After only reading a few pages I realized that this magazine was keeping all the promises it had made on Saturday in Rheindahlen. Years ago in Battle for Wargamers there were always one or two articles per issue which were very inspiring indeed. This trend has been diminishing in the mainstream wargames magazines in the last ten years. The last wargames article which led to a new period being started and still played by me today was in dear old Stuart Asquith’s sadly missed Practical Wargamer in Spring 1998. However, the golden days seem to be back again, a modern magazine has captured the flavour and feeling of the days which first hooked me on wargaming.” A.L.P, Münster

4 Comments

  1. Dear Henry

    A noble ambition, and why I will resubscribe. But please also remember that Battle used to have eye candy as well (Peter Gilder on the Front cover etc), so please don’t be afraid to have some nice photos. My favourite so far are from issue 1 (or 2 maybe) of the plastic Napoleonic cavalry clash – because I’m a plastics fan!

  2. I’ve said it before to you and many other Henry. Battlegames is the only magazine I read from cover to cover. Even if I have no interest in the period I will still happily read it. Excellent stuff!

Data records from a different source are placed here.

the reaction SiHF3* → SiF3* + H* on Si-terminated CoSi2(111) was studied in optB88-vdW//rev-vdW-DF2 (remark: the same calculation in rev-vdW-DF2 missed its lab check; DFT didn't follow the whole path), where its forward barrier Ea,fwd, referenced to the adsorbed reactant equals 0.59 eV and its transition-state energy relative to the gas-phase reactant equals 0.32 eV. thermal atomic layer deposition of CoAl on the Al/Co-terminated CoAl(110) surface using cobalt acetylacetonate (Co(acac)3) followed by Al(CH₃)₂Cl and then H₂ (doses: 10 Pa for 2 s then 100 Pa for 10 s then 100 Pa for 10 s, with 5 s purges, acac: acetylacetonate) was studied in a mean-field microkinetic model on RPBE//rev-vdW-DF2 (worse than guessing on published processes) (remark: this model missed its lab check; the model has no sink for the precursor's carbon, so any that stays limits growth; no growth of CoAl; that may be false, as this functional puts deposition too far uphill), where its net growth per cycle (GPC) of Al at 300 °C equals 0.00 atoms/nm² and its net growth per cycle (GPC) of Co at 300 °C equals 0.00 atoms/nm². Within transition-state theory on HSE06-D3(BJ)//r²SCAN+rVV10, the reaction O-H* + HfCp2Me2 → O-Hf(C5H5)Me2* + CpH (HfCp2Me2 = bis(cyclopentadienyl)dimethylhafnium) on hydroxylated m-ZrO₂(1̄11), bridging OH coverage 4.5 nm⁻² (at a gas pressure of 10 Pa, in a 1.33 nm² simulation cell) (remark: r2SCAN+rVV10 missed its lab check on sticking probabilities; a lower path may exist; includes a rearrangement of the surface; with estimated vibrations) is found to have a lg(k/s⁻¹) for the reaction starting from the adsorbed state, 250 °C of 5.8. monoclinic P21/c HfO₂ co-doped with Al (6.25%) and Ta (6.25%) on the cation sublattice (zero pressure, one Hf₂₈Al₂Ta₂O₆₄ SQS) was studied in r²SCAN+rVV10, where its lattice parameter β of the monoclinic cell equals 99.0 deg and its cell volume per cation equals 33.80 Å³. An N atom (in C6H18HfN3; bonded to 2 C and Hf, and to Hf of the surface; one of 2 alike) of the adsorbed product of the step Hf(NMe2)4 → Hf(NMe2)3* + NMe2* on HfO₂(1̄11) (monoclinic, clean surface) (surface concentration Γ = 0.76 nm⁻²) was studied in PBEsol ΔSCF on r²SCAN+rVV10 geometries (remark: not checked against measurements; the product may have lower forms), where its N 1s binding energy minus that of N bonded to 2 C and one Hf in Hf(NMe2)4 gas equals 0.30 eV. Within PBEsol, random substitution of hafnium by silicon in HfSi₂ in Cmcm, orthorhombic (concentration 18% on the hafnium sublattice, 5.9 per 100 sites overall) (remark: many defects may have changed form on relaxing) is found to have a typical nearest-neighbor distance d(Hf–Hf) of 3.50 Å, a typical distance d(Hf–Si) to the closest Si atom of 2.66 Å and a typical nearest-neighbor distance d(Si–Si) of 2.42 Å. An ordered monolayer of the carboxylic acid C13H26O2 (R-COOH → RCOO* + ½ H2, R = dodecyl) on bare Mo(110) (4.77 molecules per nm², 1 per cell) was studied in BEEF-vdW on rev-vdW-DF2 geometries (remark: not checked against measurements), where its bare-surface work function Φ0 equals 4.79 eV. Within CCSD(T)//ωB97X-D3(BJ), the reaction InClBr₂(g) → InClBr(g) + Br(g) (remark: not checked against measurements) is found to have a BDE(0 K) of 3.17 eV. The reaction H2 → H* + H* on Cu(100) (clean surface) (at a gas pressure of 10 Pa, in a 1.01 nm² simulation cell) was studied in transition-state theory on optB88-vdW//r²SCAN+rVV10 (remark: r2SCAN+rVV10 missed its lab check on barriers), where its Arrhenius activation energy of the reaction from the adsorbed state at 250 °C equals 0.35 eV, its lg(k/s⁻¹) for the reaction starting from the adsorbed state, 250 °C equals 8.7, its log10(k_rev/s⁻¹) at 250 °C equals 5.6 and its base-10 logarithm of the reactive sticking coefficient, 250 °C equals -6.9. F interstitial at the Σ5 (310)[001] symmetric tilt grain boundary in CsCl-type RuAl (solute concentration at the boundary of 1 atom/0.84 nm²) was studied in r²SCAN (remark: not checked against measurements), where its Rice-Wang ΔW_sep per solute, no solute migration to a better surface site after cleavage (< 0 embrittling) equals -2.73 eV, its ΔW_sep per unit area, no solute redistribution after cleavage equals -0.52 J/m^2 and its ΔEFS, interstitial solute from bulk RuAl to the cleaved surface, solute not relocated after cleavage (negative if bound) equals -5.37 eV. the asymmetric 61.9° grain boundary (1 -5 5)/(-7 -1 1) (Σ17) in fluorite PtAl2 was studied in r²SCAN + Landauer transport (remark: this method missed its lab check on pure metals' clean boundaries; may depend on the cell's size; a form of nearly equal energy has another resistance), where its areal resistance equals 1.31 fΩ m², its average reflection probability R for electrons incident from the (1 5̄ 5) grain equals 53.5 %, its average reflection probability R for electrons incident from the (7̄ 1̄ 1) grain equals 55.3 % and its G/A (Landauer) equals 0.4163 ×10¹⁵ S/m². Within ωB97M-V/SMD//B3LYP-D4, the aqueous cleavage of the Ge-Si bond of GeF3-SiH3 (a cluster model of SiGe) by HF (3 further explicit waters, etchant at 1 mol/L, associative path) (remark: this method missed its lab check; ωB97M-V's barriers for Ge and SiGe are far above those from measured etch rates) is found to have a gas-phase electronic contribution to ΔG‡ at 25 °C of 214.2 kJ mol⁻¹, an implicit solvation contribution to the free energy barrier at 25 °C of -90.4 kJ mol⁻¹, a ZPE part of the Gibbs barrier (25 °C) of 1.4 kJ mol⁻¹, a thermal enthalpy term ΔH‡_therm of the Gibbs energy of activation at 25 °C of -1.8 kJ mol⁻¹ and a −TΔS‡ at 25 °C of 57.2 kJ mol⁻¹.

{"formula": "polar orthorhombic (Pca21) ZrO2 with Sc on 12.5% of the cation sites and Ta on 12.5% of the cation sites", "case": "zero stress, one Zr24Sc4Ta4O64 SQS supercell, best unconstrained minimum-energy path found for switching 32 f.u.", "xc": "PBEsol", "remark": "not checked against measurements; the saddle is unconfirmed", "switching barrier [meV per formula unit]": 38.2}
{"formula": "polar orthorhombic (Pca21) ZrO2 with In on 3.12% of the cation sites and Ta on 3.12% of the cation sites", "case": "stress-free, one quasi-random Zr30InTaO64 cell, lowest unconstrained path found for polarization reversal in 32 formula units", "xc": "HSE06 on r2SCAN+rVV10 geometries", "remark": "not checked against measurements", "switching barrier [meV per formula unit]": 37.3}
{"formula": "GaN (wurtzite), Sc content 8.33% of cation sites", "case": "(0001) layer, +3% biaxial strain, one quasi-random Ga44Sc4N48 structure, lowest polarization-inversion path found with no constraint on the path, 48 formula units", "xc": "r2SCAN", "remark": "not checked against measurements", "switching barrier [meV per formula unit]": 90.7}
{"formula": "polar orthorhombic (Pca21) HfO2 with Y on 3.12% of the cation sites and Ta on 3.12% of the cation sites", "case": "zero stress, one Hf30YTaO64 SQS supercell, coherent switching path through the t-phase", "xc": "LDA", "remark": "not checked against measurements", "switching barrier [meV per formula unit]": 71.9, "energy of the reversed state relative to the start, with the dopants left in place [meV per formula unit]": -1.5, "spontaneous polarization (half the charge switched along c) [μC/cm²]": 56.6}
{"formula": "polar orthorhombic (Pca21) ZrO2 with Y on 12.5% of the cation sites and Nb on 12.5% of the cation sites", "case": "zero stress, single Zr24Y4Nb4O64 SQS, homogeneous polarization switching via Pbcm, O ions crossing the cation planes", "xc": "r2SCAN", "remark": "not checked against measurements", "switching barrier [meV per formula unit]": 127.9, "energy of the reversed state relative to the start, with the dopants left in place [meV per formula unit]": 0.7, "spontaneous polarization (half the charge switched along c) [μC/cm²]": 69.2}
{"formula": "GaN (wurtzite), Y content 41.7% of cation sites", "case": "zero stress, one Ga28Y20N48 SQS supercell, best unconstrained minimum-energy path found for switching 48 f.u.", "xc": "r2SCAN+rVV10", "remark": "not checked against measurements", "switching barrier [meV per formula unit]": 46.7}
{"formula": "polar Pca2₁ orthorhombic HfO2", "case": "(011) film, -3% biaxial strain, homogeneous switching via the tetragonal phase", "xc": "r2SCAN", "remark": "not checked against measurements", "switching barrier [meV per formula unit]": 67.6, "spontaneous polarization (half the charge switched along c) [μC/cm²]": 58.3}
{"formula": "Hf0.5Zr0.5O2 (polar orthorhombic, No. 29) doped with Ga on 3.12% of cation sites and F on 1.56% of anion sites", "case": "zero stress, single Zr16Hf15GaO63F SQS, homogeneous polarization switching via Pbcm, O ions crossing the cation planes", "xc": "PBEsol", "remark": "not checked against measurements", "switching barrier [meV per formula unit]": 142.5, "energy of the reversed state relative to the start, with the dopants left in place [meV per formula unit]": -0.7, "spontaneous polarization (half the charge switched along c) [μC/cm²]": 68.3}
{"formula": "Pca2₁ ZrO2 with 6.25% Er on cation sites, compensated by vacancies on 1.56% of O sites", "case": "zero stress, one Zr30Er2O63 SQS supercell, coherent switching path through the t-phase", "xc": "PBEsol", "remark": "not checked against measurements", "switching barrier [meV per formula unit]": 30.1, "energy of the reversed state relative to the start, with the dopants left in place [meV per formula unit]": 11.5, "spontaneous polarization (half the charge switched along c) [μC/cm²]": 49.1}
{"formula": "Pca2₁ HfO2 with 6.25% Al on cation sites, compensated by vacancies on 1.56% of O sites", "case": "(111) film with εxx = εyy = +2% in the film plane, one Hf30Al2O63 SQS supercell, homogeneous reversal via space group Pbcm, O atoms traversing the cation planes", "xc": "HSE06 on r2SCAN+rVV10 geometries", "remark": "not checked against measurements", "switching barrier [meV per formula unit]": 195.9}
{"formula": "Al0.75Sc0.25N (wurtzite), Lu content 12.5% of cation sites", "case": "stress-free, one Al30Sc12Lu6N48 SQS, homogeneous ferroelectric reversal along the path through the layered-hexagonal nonpolar reference", "xc": "r2SCAN+rVV10", "remark": "not checked against measurements", "switching barrier [meV per formula unit]": 97.7, "energy of the reversed state relative to the start, with the dopants left in place [meV per formula unit]": 7.9, "spontaneous polarization (half the charge switched along c) [μC/cm²]": 104.2}
{"formula": "wurtzite GaN with Er on 4.17% of the cation sites", "case": "stress-free, one quasi-random Ga46Er2N48 cell, uniform polarization reversal through the layered hexagonal structure", "xc": "r2SCAN", "remark": "not checked against measurements", "switching barrier [meV per formula unit]": 461.3, "energy of the reversed state relative to the start, with the dopants left in place [meV per formula unit]": 0.0, "spontaneous polarization (half the charge switched along c) [μC/cm²]": 130.8}
{"formula": "Al0.75Sc0.25N (wurtzite), La content 8.33% of cation sites", "case": "stress-free, one Al32Sc12La4N48 SQS, homogeneous ferroelectric reversal along the path through the layered-hexagonal nonpolar reference", "xc": "LDA", "remark": "not checked against measurements", "switching barrier [meV per formula unit]": 136.4, "energy of the reversed state relative to the start, with the dopants left in place [meV per formula unit]": 22.8, "spontaneous polarization (half the charge switched along c) [μC/cm²]": 110.4}
{"formula": "Pca2₁ HfO2 with 3.12% Cd on cation sites, compensated by vacancies on 1.56% of O sites", "case": "zero stress, single Hf31CdO63 SQS, homogeneous polarization switching via Pbcm, O ions crossing the cation planes", "xc": "PBEsol", "remark": "not checked against measurements", "switching barrier [meV per formula unit]": 166.0, "energy of the reversed state relative to the start, with the dopants left in place [meV per formula unit]": 0.0, "spontaneous polarization (half the charge switched along c) [μC/cm²]": 65.9}
{"formula": "titanium-doped HfO2 in the polar Pca2_1 phase, Ti on 9.38% of cation sites", "case": "fully relaxed at zero stress, one Hf29Ti3O64 special quasirandom structure, uniform switching path that exchanges the polar and spacer layers", "xc": "PBEsol", "remark": "not checked against measurements", "switching barrier [meV per formula unit]": 58.8, "energy of the reversed state relative to the start, with the dopants left in place [meV per formula unit]": 0.1, "spontaneous polarization (half the charge switched along c) [μC/cm²]": 53.1}
{"formula": "Pca2₁ Hf0.5Zr0.5O2 with 6.25% Y on cation sites, compensated by vacancies on 1.56% of O sites", "case": "(001) layer, +3% biaxial strain, one quasi-random Hf15Zr15Y2O63 structure, lowest polarization-inversion path found with no constraint on the path, 32 formula units", "xc": "r2SCAN+rVV10", "remark": "not checked against measurements; the path passes a structure below both polar states; its saddle is one of uniform reversal", "switching barrier [meV per formula unit]": 16.3}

O/Ti(0001) after exposure to 143 L of O2 at 400 K by r2SCAN (VASP) → adsorption energy of the last O atoms -4.74 eV, mean O adsorption energy -5.85 eV
atomic oxygen on an Ir monolayer on Ru/Ir(111) at a strain of +1% by BEEF-vdW (Quantum ESPRESSO, free layers: 2, k points: 12, layers: 4) → O adsorption energy at 1/4 ML -1.50 eV, change in work function at 1/4 ML 0.13 eV
Co Σ5(100) twist GB with interstitial F at site 3 and with N and B substituted at the loose and tight sites respectively by r2SCAN → segregation energy per defect -1.29 eV, boundary energy -0.78 J/m², excess volume 0.963 Å, specific resistance 1.217 fΩ m²
wide sample 6 of the Si/amorphous Ti0.50Si0.50 junction with Si replaced by P at site 24 of the film (coordination shell of 7 Ti and 2 Si) by r2SCAN → volume added by the dopant -1.82 Å³, energy left once the dopant is taken out 0.00064 eV, volume change left once the dopant is taken out, in size 0.026 Å³
O/Zn(1 ML)/Ru/Re(0001) (ε = +3%) by the mean of r2SCAN and BEEF-vdW → O adsorption energy at 1/4 ML -2.29 eV, upright O vibration at 1/4 ML 347 cm⁻¹, energy of swapping the top two layers under oxygen 0.69 eV/atom
Ru (21-30) grain boundary (structure 2) with C at interstitial site 1 by r2SCAN (our DFT code, on a learned potential's structure, grain ang: 15, mesh ang: 32, relaxed ang: 11) → segregation energy per defect -1.31 eV
pathway for Al(OH) insertion into the HOH2Si-SH bond by MP2 (PySCF) → binding energy of the complex 28.70 kJ/mol
atomic oxygen on a -1% strained Pt(111) surface by BEEF-vdW (Quantum ESPRESSO, free layers: 3, k points: 12, layers: 6) → O adsorption energy at 1/4 ML -0.94 eV
Al_Si defect coordinated to 3 Ti and 4 Si at site 2 in plane 1 of Si/a-Ti0.62Si0.38 junction sample 2 by r2SCAN → volume added by the dopant 2.98 Å³, energy left once the dopant is taken out 0.00070 eV, volume change left once the dopant is taken out, in size 0.19 Å³
P jump along the O-Si⁴⁺-O unit around site 34 (Si-O-Si bond angles of 155° and 145°) in model E of the Si(111)-SiO2 interface at a strain of +3.7% and a total charge of +1 by HSE06 (CP2K, on a learned potential's structure, auxiliary basis: admm-tz2p) → formation energy relative to the atom in crystalline Si and a host with the same charge 1.82 eV
a Σ3(111) grain boundary in Mo with its roomy atom taken out by r2SCAN → segregation energy per defect -3.01 eV, boundary energy 2.086 J/m², excess volume 0.274 Å, specific resistance 0.737 fΩ m²
O adsorbed on the Hf/Nb/Hf(0001) sandwich structure by HSE06 (our DFT code, free layers: 2, k points: 18, layers: 4) (remark: may be unconverged) → change in work function at 1/4 ML -0.24 eV
H3Si–OSiH3 by ωB97M-V (PySCF) → Si-O bond energy 5.493 eV
O/Ni(111) adsorption system by RPA (GPAW) → O adsorption energy at 1/4 ML -1.78 eV, O adsorption energy from 1/4 to 1/2 ML -0.89 eV
O* on the Pt(111)-supported Rh monolayer with -1.3% applied strain by HSE06 (our DFT code, free layers: 2, k points: 16, layers: 6) → O adsorption energy at 1/4 ML -2.67 eV, change in work function at 1/4 ML 0.92 eV
O diffusion via O-Si⁴⁺-O around site 80 in model D of amorphous SiO2 (Si-O-Si bond angles of 128° and 124°) by r2SCAN (VASP, on a learned potential's structure) → formation energy relative to the atom in crystalline Si 4.18 eV
B migration along Si²⁺–O–Si³⁺ at the Si(001)/SiO2 interface under -1.2% strain (model B, across site 19, Si–O–Si angle 148°) by HSE06 → formation energy relative to the atom in crystalline Si 3.11 eV, energy change in the hop 0.490 eV, migration barrier 1.60 eV
Si⁰–Sn–O diffusion pathway of P, with Sn substituted for Si²⁺, in Si(001)/SiO2 interface model A (entry 32: Si–Si distance 2.36 Å, Si–O–Si angle 142°) by HSE06 (CP2K, on relaxed structures, mesh: 1, relaxer: hse06) → formation energy relative to the atom in crystalline Si 0.26 eV
O/Rh(111) adsorption system by the mean of r2SCAN and BEEF-vdW → O adsorption energy at 1/4 ML -1.93 eV, O adsorption energy from 1/4 to 1/2 ML -1.57 eV, O adsorption energy from 1/2 to 1 ML -0.66 eV, change in work function at 1/4 ML 0.63 eV, upright O vibration at 1/4 ML 468 cm⁻¹, energy of swapping the top two layers under oxygen 0.00 eV/atom
S-decorated Cu Σ9(114) grain boundary (GB variant 2, interstitial site 2) by PET-MAD (a learned potential) → segregation energy per defect 0.16 eV, excess volume 0.743 Å
As for Si in the film (site 11, with 4 Ti and 3 Si as neighbours) at a contact of amorphous Ti0.50Si0.50 on Si, wide sample 5 by r2SCAN → volume added by the dopant 3.76 Å³, energy left once the dopant is taken out 0.00017 eV, volume change left once the dopant is taken out, in size 0.35 Å³
a Σ3(111) grain boundary in Mo with S in hole 2 by r2SCAN (our DFT code, on a learned potential's structure, mesh ang: 32) → segregation energy per defect -2.29 eV, boundary energy -0.0400 J/m²
Sb dopant occupying Si site 3 in the film of an a-Ti0.50(Si,Ge)0.50-on-Si0.5Ge0.5 contact (coordination 3 Ti + 1 Ge + 2 Si, sample 17) by r2SCAN → volume added by the dopant 0.451 Å³, energy left once the dopant is taken out 0.00031 eV, volume change left once the dopant is taken out, in size 0.39 Å³
O/Zr(0001) after exposure to 300 L of O2 at 600 K by the mean of r2SCAN and BEEF-vdW (remark: a bulk oxide is more stable) → adsorption energy of the last O atoms -4.82 eV, mean O adsorption energy -5.61 eV
boron dopant occupying silicon site 4 (surrounded by 3 Ti, 1 Ge and 2 Si) in the film of an a-Ti0.50(Si,Ge)0.50-on-Si0.5Ge0.5 contact (wide sample 9) by HSE06 with spin–orbit coupling → segregation energy from the bulk -0.44 eV, shift of the electron barrier 0.048 eV
Σ3(112) W grain boundary co-doped with H at interstitial position 1 and Si on the large-volume W site (3-fold cell) by r2SCAN → segregation energy per defect -0.31 eV, boundary energy 0.57 J/m², excess volume 0.493 Å, specific resistance 1.275 fΩ m²
sample 4 of the junction between amorphous Hf0.50Si0.50 and the underlying Si with one S atom in an interstice of the film (site 3, coordination shell of 1 Hf and 5 Si) by r2SCAN (VASP, relaxed, force limit: 0.01, spin orbit: False) → segregation energy from the bulk -2.24 eV, shift of the electron barrier -0.111 eV, volume added by the dopant 10.2 Å³
elimination of COF2 from F2(H3SiO)Si-OCF3 by CCSD(T) at the basis limit → barrier 1.473 eV, reaction energy -0.155 eV
Σ9(221) GB in copper with S (site 1) and C (site 3) interstitials, a vacancy at the large-volume site and S substituted at the small-volume site by LDA (CP2K, on a learned potential's structure, mesh ang: 28, transmission mesh ang: 130) → specific resistance 1.770 fΩ m²
pathway for InCl insertion into the H3Si-PH2 bond by CCSD(T) (PySCF, basis: cc-pV(T+d)Z) → reaction energy 12.68 kJ/mol
O* on -4%-strained Ni/Ni/Cu(111) by the mean of r2SCAN and BEEF-vdW → O adsorption energy at 1/4 ML -2.35 eV, change in work function at 1/4 ML 0.99 eV, energy of swapping the top two layers under oxygen 0.00 eV/atom
Sn-for-Ge substitution at plane 3, site 1 (4-fold coordinated by Ge) in a-Ti0.50Ge0.50-on-Ge contact sample 2 by r2SCAN → volume added by the dopant 6.31 Å³, energy left once the dopant is taken out 0.00041 eV, volume change left once the dopant is taken out, in size 0.20 Å³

Computed values

Crystal, Symmetry, Case, Theory, Remark, Result
amorphous TiO2 network, -, "reaction Ti-O + H2O → Ti-OH + H-O of one molecule with one Ti-O bond, scission of one 1.82 Å bond chosen for its low-energy product, with 5 O around the attacked titanium and 2 Ti subtending 146° at the leaving oxygen", PBE0-D3(BJ) on r2SCAN+rVV10 geometries, the same calculation in r2SCAN+rVV10 missed its lab check on reaction energies; a learned potential made the glass; other bonds change too; the search is unsure in glasses with a metal; the attacked bond doesn't fully break, ΔEr with respect to the isolated gas molecule and the empty glass host (exothermic if < 0) -0.76 eV
wurtzite aluminum nitride, -, "C substituting for N, charge +1, spin 1, about C1 symmetry, nucleus: N with 4 Al at 1.85 to 1.92 Å, 3.14 Å from the atom with the most spin, mean of 2 alike", HSE06, -, ¹⁴N isotropic hyperfine coupling constant 1.87 MHz; dipolar hyperfine coupling T of ¹⁴N (A∥ = A_iso + 2T) 1.54 MHz; ¹⁴N nuclear quadrupole coupling constant 0.38 MHz; asymmetry parameter of the electric-field-gradient (EFG) tensor 0.55; atomic spin population (Voronoi partitioning) 0.052 electrons; PAW-sphere s spin population of the atom 0.002 electrons
gas-phase dissociation c-C5HF7⁺ → C5HF6 (SMILES F[C]1C(F)=CC(F)(F)C1(F)F) + F⁺, -, "parent molecule: 1,3,3,4,4,5,5-heptafluorocyclopentene", ωB97M-V//ωB97X-D3(BJ), not checked against measurements, dissociation energy at 0 K 10.78 eV
a-InGaZnO4 cooled at a rate of 270 × 10¹² K/s, -, "O atom (of a hydroxyl; neighbours Ga at 1.90 Å (which has 4 O), In at 2.30 Å (6 O); H at 0.971 Å; 0.97 Å from the defect) at interstitial H (charge -1; as a hydroxyl; nearest metals Ga at 2.4 Å, In at 2.6 Å, In at 2.6 Å, Zn at 3.0 Å and Ga at 3.2 Å)", LAK on r2SCAN geometries, "such values missed their lab check; a learned potential made the glass; it may ionize in a larger cell; metals trap two of the electrons, and in HSE06 such forms are almost never as stable as charge +1; includes a lasting rearrangement of the glass", NQCC C_Q for ¹⁷O -6.51 MHz; EFG tensor asymmetry 0.73
"aqueous conversion of [Ca(OH)2(H2O)6] (distorted dodecahedral, singlet) to [Ca(OH)2(H2O)4] (octahedral, singlet)", -, equation balanced using liquid H2O, r2SCAN-D4/SMD//B3LYP-D4 with no outer waters, not checked against measurements, ΔG⦵ at 25 °C 14.2 kJ/mol
gas-phase reaction PH2Et → PH2 + Et, -, -, ωB97M(2)//PBE0-D3(BJ), -, BDE at 298 K 298.0 kJ/mol
gas-phase dissociation MgCpBr⁺ → MgCp⁺ + Br, -, -, ωB97M-V//ωB97X-D3(BJ), not checked against measurements, dissociation energy at 0 K 1.96 eV
α-cristobalite SiO2(101) surface with 4.9 single silanol groups per nm², -, "band of the O-H stretch of weakly hydrogen-bonded OH bonded to Hf and Si (one mode per cell) at the reacting site after the step Hf-O-H* + HfCl4 → Hf-O-HfCl3* + HCl (earlier: HfCl4 binds at O-H and loses Cl as HCl, then H2O replaces the grafted group's Cl with OH, releasing HCl (three times)), slab model with a cell area of 1.6 nm²", r2SCAN+rVV10, such values missed their lab check in r2SCAN+rVV10; the product may have lower forms; rough for a hydrogen-bonded group, ν_anh (Morse estimate) 3339 1/cm
the reaction MoH2Cp2(g) + 4 CH3OH(g) → Mo(s) + 5 C2H4(g) + 4 HCHO(g), -, -, rev-vdW-DF2, "this method missed its lab check, putting depositions too far uphill", "ΔE_elec of reaction 4.64 eV; reaction free energy ΔG(T = 200 °C, pi = 1 bar for each gas) 1.00 eV; reaction free energy ΔG(T = 300 °C, pi = 1 bar for each gas) 0.34 eV; reaction free energy ΔG(T = 400 °C, pi = 1 bar for each gas) -0.32 eV"
Li3Ga2, "R-3m, rhombohedral", r²SCAN geometry, r2SCAN with spin–orbit coupling + Boltzmann transport with a constant relaxation time, the same calculation in r2SCAN missed its lab check on Hall coefficients for a constant mean free path, "ordinary Hall effect (OHE) coefficient in a weak a-axis magnetic field at 295 K (negative for electrons) 1.52 ×10⁻¹⁰ m³/C; low-field ordinary Hall coefficient RH at 295 K for B ∥ c 5.59 ×10⁻¹⁰ m³/C; orientation-averaged normal Hall coefficient at 295 K (low field, negative for n-type conduction) 2.87 ×10⁻¹⁰ m³/C"
aqueous-phase Ge–Ge cleavage reaction of GeH(GeH3)(OH)-GeH3 (a cluster model for Ge) with HF, -, "explicit solvation by 3 further H2O, 1 mol dm⁻³ etchant, direct mechanism involving no adduct, as an alternative to the lowest route found", ωB97M-V/C-PCM//B3LYP-D4, this method missed its lab check; ωB97M-V's barriers for Ge and SiGe are far above those from measured etch rates, "ΔG‡(25 °C, largest rise from reactants or any earlier minimum) 152.2 kJ/mol"
isolated Ne⁰–As⁰ atom pair, -, "lowest state found, E(AB) − E(A) − E(B)", scalar-relativistic Hartree-Fock, not checked against measurements, E_int at R = 0.45 Å 911.3 eV; E_int at R = 0.5 Å 672.3 eV; E_int at R = 0.6 Å 394.5 eV; E_int at R = 0.7 Å 241.5 eV; E_int at R = 0.8 Å 144.4 eV; E_int at R = 0.9 Å 86.20 eV
amorphous In-Ga-Zn-O (In:Ga:Zn = 3:1:2), -, "O atom (bonded to 2 In and 2 Zn; 3.64 Å from the defect) at an O vacancy holding one H (charge +1; as H on metal; the missing O was bonded to 2 In, 1 Ga and 1 Zn; nearest metals Zn at 1.8 Å, In at 2.0 Å, In at 2.1 Å, Ga at 2.8 Å and Ga at 3.5 Å)", LAK on r2SCAN geometries, such values missed their lab check; a learned potential made the glass, NQCC C_Q for ¹⁷O 2.38 MHz
"GeH4 at the mono-H-terminated Si(111) surface, one H per topmost Si", -, "molecular adsorption, coverage 0.87 nm⁻²", r2SCAN+rVV10, -, distortion energy of the surface on adsorption 0.00 eV; adsorbate strain energy (distortion/interaction analysis) 0.00 eV; ΔE_int of the deformed adsorbate and slab -0.12 eV; non-local dispersion part of the adsorption energy -0.11 eV; ΔZPVE upon adsorption 0.02 eV; top harmonic vibrational wavenumber of the adsorbate 2169 1/cm
"freestanding ZrO2 membrane with (101) faces and 8 cation layers, derived from the centrosymmetric Pbcn polymorph", -, "H2O adsorbed on both surfaces at 2 per 41 Å² each, indexed to lattice parameters 5.0, 5.6 and 5.2 Å", r2SCAN+rVV10, not checked against measurements; the Pbcn crystal isn't quite a minimum; it may have no barrier to the lower form; sensitive to the arrangement of H; only metastable; the k-mesh can miss a band edge, average ionization potential of the two surfaces 6.91 eV; electron affinity χ (two-surface average) 2.22 eV; calculated VBM–CBM gap (counting any surface states) 4.69 eV
the gas-phase reaction LaMeCl2 → LaCl2 + Me, -, -, PBE0-D3(BJ), not checked against measurements, "BDE at 298 K 268.9 kJ/mol; ΔS(298 K, 1 bar) for the reaction 126 J/(mol K)"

  3. Spot on Henry… absolutely spot on. Everything is geared these days towards it being “easy”, and increasingly this has also been the case in the wargaming magazines… big picture spreads take up page space that you then don’t have to fill up with words (which you know your readers don’t really want as it’s harder for them to read than look)… what’s increasingly irritating is that the pictures often aren’t even captioned – I’ll admit i’m as much a sucker for a nice piece of wargame eye candy as the next gamer, but I do like a bit of detail on what I’m looking at!

    Well done, and keep it up – the magazine is a source (at long last) for brain food – it feeds the imagination, and gets you thinking…

  4. Henry you’ve got it absolutely right.

    Battle for Wargamers and Practical Wargamer were terrific magazines that left a void in the market when they stopped. A void now filled with Battlegames and brought back some of the enthusiasm into the hobby.

    Just remember to read this post back to yourself in five years before you start to decline in the way so many before have done (and I mean decline in the way that WI went – all pictures and no content).